**Exercise requirements:** According to the text on grouping anagrams, which JavaScript data structure serves as the hash table?

**Text:**
• • • • • • •
A function has to be written that returns a structure consisting of rows. The first element in the row is the subject or key for the rest of the row. All the elements in each row of the structure returned, are anagrams of one another. The first element in each row is detached from the rest of the elements in the row. In fact, the structure returned, is a hash table.

For the program below, all the above words, except those in the first column, are considered as the dictionary. They are sent into the program in reverse order, beginning from weathers, then wreathes and then ending with acre and acre, in that order. They are sent as one array (one list). The output has to be the above table, with the first word in each row being the key of the returned hash table. The rest of the row is the corresponding list of anagrams. The key is the group of letters arranged alphabetically.

In JavaScript the hash table to use is the map data structure. The hash table is returned with the keys as shown in the table above (similar). Each list will not necessarily be arranged in ascending order, in order to reduce the total running time of the whole function.

The algorithm function will operate as follows:

- Get the first word from the input array. Sort it by letters and use the sorted copy as a key in the hash table.
- Every word obtained from the input array (input list) is sorted first.
- It is then verified if the sorted group of letters (word) is already one of the keys in the hash table. If yes, the unsorted word is added to the list for its key. If no, the sorted word becomes a new key. In the algorithm function below, no time really, is used for this step (to search for a key).

The above algorithm continues until the end of the dictionary (end of input list).
• • • • • • •
**Exercise data:**
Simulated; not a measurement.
{"formula": "Tl2PbPuSe4", "space_group": "P2/m", "property": "band gap", "method": {"name": "HSE06, without phonons or spin–orbit coupling", "program": "dft", "known_error": "We have no test on such magnets, and in our tests on four magnetic dioxides of actinides HSE06 missed the measured gap by 0.3 eV on average."}, "notes": ["Whether the gap is direct is judged in the zone of the magnetic cell, which is twice as large as the crystal's primitive cell and folds its bands.", "Spin–orbit coupling, which is left out, may narrow or close this gap.", "In our tests on 186 insulators with lead, it took 0.3 eV off the gap in the median, and up to 1.4.", "HSE06 with spin–orbit coupling isn't set up here for magnets.", "The remaining notes are on the crystal's structure and ground state.", "A partly filled 5f shell has several states in r²SCAN, and a calculation can end in one that is up to 0.1 eV per atom above the lowest, with another gap and another ranking of the magnetic orders.", "r²SCAN puts the filled 5f levels of plutonium too high and the empty ones too low, which can close a gap.", "r²SCAN+rVV10 can give a metal moments that are too large, or that the real one lacks, and can choose the wrong order."], "caution": "The crystal's structure or ground state is in some doubt; see the notes after the results.", "values": {"band_gap_eV": 0.07, "gap_type": "indirect", "least_direct_gap_eV": 0.12}, "structure": {"cell": {"a": 7.44, "b": 4.274, "c": 7.87, "beta": 108.05}, "sites": [["Tl", "1a", 0, 0, 0], ["Tl", "1e", 0.5, 0.5, 0], ["Pb", "1f", 0, 0.5, 0.5], ["Pu", "1g", 0.5, 0, 0.5], ["Se", "2m", 0.2629, 0, 0.7166], ["Se", "2n", 0.2801, 0.5, 0.2898]], "relaxed_in": "r²SCAN+rVV10", "starting_structure": "a calculated one from the Alexandria database"}, "ground_state": {"method": "r²SCAN+rVV10", "program": "dft", "energy_above_hull_meV_per_atom": 14, "band_gap_eV": 0.0, "band_gap_with_spin_orbit_eV": 0.0, "magnetic_order": "antiferromagnetic"}, "notes_on_the_results": {"notes": ["The remaining notes are on the crystal's structure and ground state.", "The ground state's moments on plutonium are the spins alone, without the orbital moments that spin–orbit coupling brings. The real moments on plutonium, and their order, may be quite different, or they may vanish.", "The ground state's bands, in r²SCAN+rVV10, touch or overlap only slightly, and that functional can close a real gap.", "Spin–orbit coupling takes the ground state's density of states at the Fermi level from 0.16 to 0.00 per eV per atom."]}, "run_times": {"this_property": ["HSE06 single point with band energies, 5 runs (16 atoms, 48 k-points, spin-polarised): from 16 min (bands at 6 k-points) to 32 min (bands at 11 k-points) on 32 vCPUs, summing to 1.8 h.", "PBEsol+U single point, 2 runs (16 atoms, 6 k-points, spin-polarised): 25 to 63 s each on 4 vCPUs (Intel Xeon).", "PBEsol+U search for the lowest filling of the orbitals (16 atoms, 6 k-points, spin-polarised, light settings): 3.5 min on 4 vCPUs (Intel Xeon).", "Together these used 57 vCPU-hours."]}}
• • • • • • •
**Solution to this problem:** The map data structure.